It can be hard to know when you're done with a creative pursuit. There are endless ways to fuss over the details of an audio mix, the timing of a film cut, the right choice of word; more broadly, it can be just as challenging to know when to call it quits on a project. A sense of unfinished business - and a particularly flattering compliment - drew Cross Record's Emily Cross and Dan Duszynski and Shearwater's Jonathan Meiburg back together as Loma. On their 2018 self-titled debut, the band frayed the edges of indie-rock conventions, balancing stately electronic flourishes within familiar keys-and-guitars structures. The new Don't Shy Away expands on their capability for total absorption, reaching for a more varied palette of textures and plunging deeper into synthesizers and the human psyche.
Some of Loma's renewed momentum came from the unexpectedly enthusiastic endorsement of Brian Eno, who said in 2018 that he'd been playing Loma's serpentine Black Willow on repeat. At the band's request, Eno produced and developed synth programming on Don't Shy Away's final song, Homing, completing the track from stems sent via email. His appearance scans as a footnote, an unobtrusive assist that primarily plays to Loma's own biome-building strengths.
Don't Shy Away skates between rhythmic, mechanical churn and abstracted instrumental sweeps, framing the naturalistic imagery of the band's lyrics alongside ambient elements. Bird calls peek through the final minute of Blue Rainbow before synthetic buzzes edge them out; the short instrumental piece Jenny drifts a rippling guitar part over deep percussion and bonfire crackles before ceding to the slowly restless title track. The whole transmission feels less like a battle of human bravado against the wilderness than an attempt to suss out the boundaries between natural, artificial, and supernatural.
Much of the album is shadowed by ominous clouds, blares of horns and low peals of synths that seep across the record like ink into thick paper. Ocotillo lurches forward over a foghorn trombone as keys glimmer beneath squalls of brass. From a pulsating beat that presses forth with the insistence of a club track, Given A Sign concludes with a wall of synths that underscore its sense of urgency. Don't Shy Away quickly sounds darker and richer than Loma, and its instrumental obfuscations are as enchanting as they are challenging to unravel.

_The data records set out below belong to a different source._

Ta2Ni3S8 [Pbam], (100) surface, top layer S, then Ni, S, S, Ta and S, from the bulk band edges
functional: hybrid DFT (HSE06)
E_vac − E_CBM: 5.02 eV

InTa(PO4)2(SO4) [Cc], magnesium replacing indium (Mg_In)
functional: r2SCAN with HSE06 band edges
remark: further charges may be stable
number of singly occupied orbitals in the 0 charge state: 1
number of singly occupied orbitals in the -1 charge state: 0.00

Ba2Sc2(B2O5)(BO3)2 [C2/c], barium antisite on the scandium site (Ba_Sc), Wyckoff position 4a (0, 0, 0)
functional: r2SCAN with HSE06 band edges
remark: further charges may be stable
number of singly occupied orbitals in the 0 charge state: 1
number of singly occupied orbitals in the -1 charge state: 0.00

TbCuS2 [P2_1/c], (102) surface, top layer Cu, then Tb, from the bulk band edges
functional: DFT (r2SCAN)
remark: 4f levels left out
ionization potential (IP): 4.78 eV

chalcopyrite InGaP2, magnesium replacing gallium (Mg_Ga), at the allowed chemical potentials that minimize its formation energy
functional: r2SCAN with HSE06 band edges
formation energy in the +1 charge state with the Fermi level at the valence band maximum: 2.09 eV
formation energy in the 0 charge state with the Fermi level at the valence band maximum: 1.33 eV
formation energy in the -1 charge state with the Fermi level at the valence band maximum: 1.37 eV

GdRh3B2 [P6/mmm], (0001) surface, top layer GdB2, then 3 Rh and, on the other side, top layer 3 Rh, then GdB2
functional: DFT (r2SCAN)
mean specific surface energy: 2.42 J m-2
tensile surface stress averaged over both faces and all in-plane directions: 1.9 N/m

SrMo6S8 [R-3]
functional: DFT (r2SCAN)
net spin moment: 0.12 μ_B/atom

Pd(NO3)2 [P2_1/c], interstitial lithium atom (Li_i)
functional: r2SCAN+rVV10 with HSE06 band edges
remark: further charges may be stable
(0/+) charge transition level above the VBM: 1.71 eV
donor ionization energy (0/+): 1.84 eV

DFT results

At the PBEsol0 level, Ni2GeO4 (nickel orthogermanate) (space group Fd-3m) (-2% (001) biaxial strain) shows a volume of 9.5 Å³/atom.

Below these surfaces, however, the band builds out dazzling instrumental environments like dense, dynamic undergrowth. Synths and guitars intertwine, coiling into a labyrinthine backdrop as their edges blur. Moments of lightness arrive in the jittery opening synth swipes of Elliptical Days, which transforms into a stately, swooping number that winks at some sort of futuristic forest cotillion. Breaking Waves Like A Stone flits with bright melodic dapples, while its bassline (supplied by Wye Oak's Jenn Wasner) provides a calming counterpoint. Cross' airy voice is the album's guiding light, slipping in and out of each song with the unassuming insistence of sunlight leaking through a canopy.
By capturing the space between the ache of yearning and the warm glow of memory, Homing exemplifies Loma's talent for bottling convoluted feelings. The intangible potency of Don't Shy Away comes from its latent sense of spirituality; in Homing, it's a reminder that geographical distance can't keep someone from being, in a sense, right here. Humane intimacy prevails within Loma's landscapes, magnified by Cross' spoken-word narration and bobbing background harmonies. Though it's phrased in the negative, Don't Shy Away is an invitation. It honors the sacred space of uncertainty, acknowledging lingering darkness while trusting in the possibility that brighter, more brilliant worlds lie within reach.